Type Byte Packet Name Data Notes
0x01 Get Dev Info/Init - Replies with device_info. Also must be first command sent to device
0x02 Get Extended Dev Info - Replies with extended_device_info
0x03 Reset Dev - Resets the device's MAPLE interface
0x04 Shutdown Dev - Deinits device's MAPLE interface
0x05 Device Info transfer u32 functions_supported;
u32 per_function_info[3];
u8 irrelevant[2];
char dev_name[30];
char license[60];
u32 pwrInfo;
Reply to device_info
0x06 Extended Device Info transfer u32 functions_supported;
u32 per_function_info[3];
u8 irrelevant[2];
char dev_name[30];
char license[60];
u32 pwrInfo;
char version[];//till end of packet
Reply to extended_device_info
0x07 ACK - Generic acknowledgement
0x08 Data Xfer data... Transfer of some generic data in reply to a request
0x09 Get Condition u32 dst_function Sort of like a secondary read.

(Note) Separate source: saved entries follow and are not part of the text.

Relaxed surfaces of ZnBe3Te4 (Pmn21)

Miller indices refer to the conventional cell with roughly a = 8.1 Å, b = 7.0 Å, c = 6.7 Å. A slab's termination, or an adsorbate's site, needn't be the most stable one. Unless it was free, the lattice is the bulk crystal's, which may come from another functional.

A (100) slab (12 Be, 16 Te and 4 Zn atoms), relaxed in r2SCAN with the first 16 atoms held:
32
Lattice="6.7114 0 0 0 7.0362 0 0 0 28.5949" pbc="T T F"
Te 4.065 1.136 11.198
Zn 6.695 1.16 11.198
Te 0.893 5.727 11.198
Be 3.355 5.818 11.198
Te 4.249 4.639 13.137
Be 3.358 2.36 13.228
Be 0.002 4.676 13.238
Te 0.894 2.397 13.328
Be 0 1.218 15.267
Te 4.248 1.309 15.267
Te 0.709 5.9 15.267
Zn 3.339 5.876 15.267
Te 0.894 2.397 17.206
Be 3.358 2.36 17.306
Be 0.002 4.676 17.296
Te 4.249 4.639 17.396
Te 4.232 1.41 7.034
Te 0.623 5.818 7.039
Be 6.443 0.877 7.642
Zn 3.076 6.241 7.595
Te 0.896 2.413 9.042
Be 3.376 2.327 9.127
Be 0 4.707 9.127
Te 4.244 4.625 9.255
Te 4.076 1.117 19.323
Te 0.897 5.749 19.322
Zn 0.014 1.218 19.421
Be 3.377 5.765 19.4
Be 6.503 4.277 20.85
Be 3.104 2.683 20.862
Te 4.24 4.684 21.418
Te 0.891 2.344 21.625

A (010) slab (12 Be, 16 Te and 4 Zn atoms), relaxed in r2SCAN:
32
Lattice="6.7114 0 0 0 8.137 0 0 0 26.0595" pbc="T T F"
Te 3.963 0 6.963
Te 4.232 4.068 7.134
Zn 6.364 0 7.676
Be 6.454 4.068 7.786
Be 3.475 2.025 8.275
Be 3.475 6.112 8.275
Te 0.95 2.121 8.384
Te 0.95 6.016 8.384
Te 4.289 1.943 10.612
Te 4.289 6.194 10.612
Be 0.038 2.035 10.699
Be 0.038 6.101 10.699
Te 0.941 0 11.736
Be 3.411 0 11.79
Zn 3.392 4.068 11.85
Te 0.758 4.068 11.903
Zn 0.036 0 14.21
Te 4.114 0 14.156
Be 0.056 4.068 14.269
Te 4.297 4.068 14.324
Be 3.394 2.033 15.36
Te 0.934 2.126 15.448
Te 0.934 6.011 15.448
Be 3.394 6.104 15.36
Te 4.306 1.947 17.676
Te 4.306 6.19 17.676
Be 0.119 2.043 17.784
Be 0.119 6.094 17.784
Be 3.098 0 18.274
Zn 3.009 4.068 18.383
Te 0.876 0 18.926
Te 0.607 4.068 19.096

A (110) slab (12 Be, 16 Te and 4 Zn atoms), relaxed in r2SCAN:
32
Lattice="6.7114 0 0 0 10.7573 0 0 0 23.999" pbc="T T F"
Te 0.666 2.387 7.044
Te 4.282 10.571 7.477
Zn 3.106 2.064 7.673
Be 6.495 0.424 8.017
Te 0.903 6.173 8.38
Be 0.123 3.925 8.88
Te 4.324 3.934 9.01
Be 3.133 5.993 9.033
Te 0.943 9.877 9.657
Be 3.42 9.997 9.684
Te 4.303 7.744 10.124
Be 0.073 7.604 10.156
Te 0.956 3.185 11.074
Be 3.423 3.063 11.161
Te 4.119 0.731 11.543
Zn 0.044 0.759 11.529
Te 0.764 6.949 12.456
Zn 3.4 6.92 12.47
Be 0.068 4.617 12.838
Te 4.312 4.495 12.925
Be 3.428 0.075 13.843
Te 0.947 10.693 13.875
Be 0.064 8.44 14.315
Te 4.298 8.561 14.342
Be 6.488 1.687 14.966
Te 0.969 3.746 14.989
Be 3.478 3.755 15.119
Te 4.259 1.507 15.619
Be 3.139 7.256 15.982
Zn 6.461 5.616 16.326
Te 0.926 7.866 16.522
Te 4.021 5.293 16.955

A (120) slab (24 Be, 32 Te and 8 Zn atoms), relaxed in r2SCAN:
64
Lattice="6.7114 0 0 0 17.7299 0 0 0 26.5553" pbc="T T F"
Te 4.264 1.353 7.1
Te 0.917 3.765 7.3
Be 6.513 1.733 7.687
Te 4.277 8.254 7.721
Be 3.175 3.306 7.86
Te 0.674 10.826 8.104
Be 6.486 8.664 8.431
Te 3.991 15.309 8.531
Zn 3.133 10.355 8.602
Te 0.962 0.104 8.978
Be 3.473 17.665 8.953
Zn 6.405 15.594 9.184
Be 0.057 4.635 9.419
Te 4.293 4.75 9.397
Te 0.933 6.94 9.625
Be 3.412 7.033 9.646
Be 0.045 11.654 10.314
Te 4.29 11.758 10.449
Be 3.41 14.079 10.551
Te 0.936 13.913 10.691
Te 4.299 0.819 11.115
Be 0.052 0.937 11.137
Te 0.761 3.288 11.401
Zn 3.396 3.269 11.4
Zn 0.031 7.924 11.921
Te 4.108 7.926 11.862
Be 3.405 10.28 12.221
Te 0.935 10.376 12.207
Te 4.292 15.002 12.662
Be 0.046 14.907 12.766
Te 0.948 17.202 12.901
Be 3.415 17.252 12.984
Be 0.06 4.212 13.572
Te 4.303 4.262 13.654
Be 3.401 6.557 13.789
Te 0.936 6.462 13.894
Te 4.291 11.088 14.349
Be 0.049 11.184 14.334
Zn 3.386 13.54 14.634
Te 0.752 13.538 14.693
Te 4.117 0.446 15.155
Zn 0.04 0.465 15.155
Be 3.408 2.797 15.418
Te 0.943 2.915 15.441
Te 4.292 7.552 15.864
Be 0.054 7.385 16.004
Te 0.935 9.706 16.107
Be 3.401 9.811 16.241
Be 0.057 14.431 16.909
Te 4.289 14.524 16.93
Be 3.413 16.83 17.136
Te 0.937 16.715 17.159
Zn 3.05 5.87 17.372
Te 4.317 3.63 17.577
Be 0.118 3.799 17.602
Te 0.635 6.155 18.024
Zn 6.489 11.109 17.953
Be 3.131 12.801 18.125
Te 4.03 10.638 18.451
Be 6.531 0.429 18.696
Te 0.921 13.211 18.834
Be 3.157 2.002 18.868
Te 4.273 17.699 19.255
Te 0.908 2.382 19.455

Relaxed surfaces of S3Sn2Li2 (R-3m)

Miller indices refer to the conventional cell with roughly a = 4.0 Å, c = 29.6 Å. A slab's termination, or an adsorbate's site, needn't be the most stable one. Unless it was free, the lattice is the bulk crystal's, which may come from another functional.

A (01-15) slab (8 Li, 12 S and 8 Sn atoms), relaxed in r2SCAN+rVV10 with the first 12 atoms held:
28
Lattice="4.0827 0 0 2.0413 11.6827 0 0 0 25.3144" pbc="T T F"
S 4.083 0.587 10.827
Sn 4.083 10.163 10.962
S 2.041 8.116 11.131
Sn 4.083 6.069 11.3
S 2.041 3.962 11.434
Li 4.083 2.711 12.068
Li 4.083 0.054 13.246
S 4.083 10.486 13.88
Sn 2.041 8.379 14.014
S 4.083 6.332 14.184
Sn 2.041 4.286 14.353
S 4.083 2.179 14.487
Li 4.083 3.607 7.499
S 2.041 2.391 7.913
Sn 4.083 0.341 8.082
S 4.083 9.95 8.284
Sn 2.041 7.962 8.402
S 4.083 5.795 8.621
Li 2.041 4.538 9.121
Li 2.041 1.897 10.236
Li 2.041 0.869 15.078
Li 4.083 9.91 16.193
S 2.041 8.653 16.693
Sn 4.083 6.486 16.913
S 2.041 4.498 17.03
Sn 4.083 2.425 17.232
S 2.041 0.375 17.401
Li 2.041 10.842 17.815

A (01-12) slab (16 Li, 24 S and 16 Sn atoms), relaxed in r2SCAN+rVV10 with the first 20 atoms held:
56
Lattice="8.1654 0 0 0 10.3594 0 0 0 28.0519" pbc="T T F"
S 2.041 1.466 11.747
S 6.124 1.466 11.747
Li 2.041 3.862 12.307
Li 6.124 3.862 12.307
Sn 0 9.852 12.496
Sn 4.083 9.852 12.496
S 2.041 7.946 13.261
S 6.124 7.946 13.261
Sn 0 6.04 14.026
Sn 4.083 6.04 14.026
Li 2.041 1.67 14.215
Li 6.124 1.67 14.215
S 2.041 4.066 14.775
S 6.124 4.066 14.775
S 0 0.662 15.19
S 4.083 0.662 15.19
Li 0 3.058 15.75
Li 4.083 3.058 15.75
Sn 2.041 9.047 15.939
Sn 6.124 9.047 15.939
Sn 0 7.344 7.361
Li 1.972 3.4 7.678
Li 6.194 3.4 7.678
S 1.875 5.748 8.04
S 6.29 5.748 8.04
S 4.083 2.482 8.498
S 0 2.349 8.578
Li 4.083 4.992 8.898
Li 0 4.723 9.149
Sn 2.095 0.51 9.181
Sn 6.07 0.51 9.181
S 0 8.747 9.765
S 4.083 8.899 9.924
Sn 2.087 7.013 10.618
Sn 6.079 7.013 10.618
Li 0 2.562 10.941
Li 4.083 2.626 10.866
S 4.083 4.961 11.494
S 0 4.957 11.58
S 4.083 7.396 17.035
S 0 7.262 17.203
Li 0 0.974 17.536
Li 4.083 0.743 17.727
Sn 1.96 5.323 17.677
Sn 6.205 5.323 17.677
S 0 3.339 18.208
S 4.083 3.161 18.437
S 1.906 10.239 18.459
S 6.259 10.239 18.459
Li 1.944 2.211 19.027
Li 6.222 2.211 19.027
Sn 0 8.652 19.423
Sn 4.083 8.022 19.605
S 2.227 6.165 20.163
S 5.938 6.165 20.163
Sn 4.083 4.508 20.771

A (0 1 -1 11) slab (20 Li, 30 S and 20 Sn atoms), relaxed in r2SCAN+rVV10 with the first 28 atoms held:
70
Lattice="8.1654 0 0 2.0413 16.4266 0 0 0 25.1365" pbc="T T F"
S 4.083 16.11 10.879
S 8.165 16.11 10.879
Sn 4.083 1.647 11.483
Sn 8.165 1.647 11.483
S 2.041 9.351 11.788
S 6.124 9.351 11.788
Li 4.083 7.954 11.912
Li 8.165 7.954 11.912
Li 4.083 5.049 12.017
Li 8.165 5.049 12.017
S 2.041 3.652 12.141
S 6.124 3.652 12.141
Sn 4.083 11.357 12.446
Sn 8.165 11.357 12.446
S 2.041 13.32 13.05
S 6.124 13.32 13.05
Sn 4.083 15.283 13.654
Sn 8.165 15.283 13.654
S 4.083 6.561 13.959
S 8.165 6.561 13.959
Li 2.041 5.164 14.083
Li 6.124 5.164 14.083
Li 2.041 2.259 14.188
Li 6.124 2.259 14.188
S 4.083 0.862 14.312
S 8.165 0.862 14.312
Sn 2.041 8.566 14.618
Sn 6.124 8.566 14.618
Li 8.06 13.961 7.38
Sn 8.235 7.201 7.499
Li 8.14 10.382 7.544
Li 3.888 13.399 7.46
S 5.822 14.784 7.558
S 2.076 14.982 7.668
S 6.358 8.886 7.83
S 1.839 9.015 7.821
Li 4.116 9.609 7.782
Sn 2.046 0.33 8.265
Sn 6.137 0.68 8.36
S 7.997 2.415 8.893
S 4.167 2.549 8.948
S 8.117 12.238 9.025
S 4.135 11.765 9.162
Sn 6.127 4.286 9.399
Sn 2.209 4.523 9.502
Li 6.251 10.549 9.611
Li 1.934 10.71 9.626
Li 6.066 7.671 9.872
Li 2.107 7.85 9.89
Sn 5.937 13.705 9.883
S 3.989 6.352 10.106
S 8.255 6.479 10.09
Sn 1.845 14.112 10.086
S 8.193 10.626 14.919
S 4.078 10.513 15.005
Sn 1.908 12.523 15.625
Sn 6.095 12.633 15.651
Li 8.164 2.485 16.016
Li 4.083 2.902 16.005
S 1.892 3.825 16.03
S 6.273 3.828 16.035
S 8.163 14.51 16.233
S 4.145 14.552 16.222
Li 2.074 15.73 16.179
Li 6.136 15.845 16.227
Sn 8.164 5.596 16.536
Sn 4.079 6.229 16.852
S 2.262 8.049 17.297
S 5.915 8.035 17.285
Sn 4.093 9.794 17.629

A (01-18) slab (8 Li, 12 S and 8 Sn atoms), relaxed in r2SCAN+rVV10 with the first 14 atoms held:
28
Lattice="4.0827 0 0 0 13.8079 0 0 0 23.274" pbc="T T F"
S 2.041 2.447 9.723
Li 0 1.087 10.065
Sn 0 4.531 10.058
S 2.041 6.565 10.345
Sn 0 8.599 10.633
Li 0 12.043 10.626
S 2.041 10.683 10.968
S 0 0.033 12.306
Sn 2.041 2.117 12.641
Li 2.041 12.481 12.648
S 0 4.151 12.929
Sn 2.041 6.184 13.216
Li 2.041 9.629 13.209
S 0 8.268 13.551
S 0 4.899 7.443
Li 2.041 3.668 7.627
Sn 2.041 6.979 7.66
S 0 8.99 7.996
Sn 2.041 10.963 8.217
Li 2.041 0.419 8.349
S 0 13.052 8.512
S 2.041 11.472 14.762
Li 0 10.296 14.925
Sn 0 13.561 15.057
S 2.041 1.726 15.278
Sn 0 3.737 15.614
Li 0 7.047 15.647
S 2.041 5.816 15.831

VMU only replies if target function is 8 (aka CLOCK). In that case reply is data xfer: {u8 zeroes[11], u8 buttonState}.
0x0A Get Memory Info u32 dst_function Gets memory info. Reply data depends on function. For flash (function 2), some volume metrics are sent back, for LCD (function 4), some dimensions
0x0B Read Block u32 dst_function; u16 block; u8 phase; u8 pt; For clock function, reply is just 12 bytes of clock data, for flash: pt shoudl always be zero, block is flash block to read, phase should be zero. Reply will be a data x-fer with 512 bytes
0x0C Write Block u32 dst_function; u16 block; u8 phase; u8 pt; u8 data[] For LCD function, data is 192 bytes, for clock function - 12, for flash: pt shoudl always be zero, block is flash block to read, phase should be 0..3. as you write each quarter of the block in turn. Data will be 128 bytes. After four quarters written, command 0x0D must be sent.
0x0D Complete Write u32 dst_function; u16 block; u8 phase; u8 pt; Called after 4 calls to flash write. block, pt, should be same as for write, phase should be 4 (one more than last write)
0x0E Set Condition u32 dst_function; u8 data[] Sort of like a secondary write. VMU only replies if target function is 8 (aka CLOCK). In that case data is: {u8 reserved[2]; u8 dutyCy; u8 period}. This is used to configure the buzzer on the VMU to make a beep. It will go on until stopped
0xFA ERROR: with code u32 code Some kind of error. Attached word is the error code
0xFB ERROR: invalid flash address - The command you sent had an invalid flash address in it
0xFC Please resend last packet - Causes interlocutor to resend last packet. In reality VMU does not record replies, so it will re-execute the last command it remembers if it can. Commands with data VMU will not re-execute. VMU will send you this if you send too much too fast or a CRC error occurs in the transmission.
0xFD ERROR: unknown command - Command you sent was incomprehensible
0xFE ERROR: unknown function - Command you sent had an incomprehensible "function" code

As you see, some of this had never been documented properly or at all, like the flash write complete command, and the ability to read buttons or sound buzzer. My guess is because the former can be skipped if you issue a read just after a write and the latter hasn't been used since inside the controller the VMU's buttons are inaccessible). Well, now you can use them all. This opens the possibility of using the VMU as a convenient I/O device for some other project.

MAPLE protocol on STM32

It was time to implement the communications protocol. Sending MAPLE packets is easy - you're the master, send them as fast or as slow as you'd like. I used an STM32F103 board I had lying around for this. This worked and the VMU replied. I could see this on the logic analyzer trace. Capturing this reply in the STM32 was much harder. The VMU belts it out at 2 megabits per second, and since MAPLE is not like SPI or any other protocol that STM32 supports, the reception had to be done by hand. After MANY attempts in various directions, a hand-unrolled state machine in ARM assembly finally worked. And even then, this required overclocking the STM32 to 80MHz. But who cares? It worked! I could now send and receive messages using the MAPLE bus. This allowed experimentation with all those commands I learned in the ROM. It all worked - I could draw to screen, beep the buzzer, read buttons, read and write flash. Cool! I am releasing this code today as well.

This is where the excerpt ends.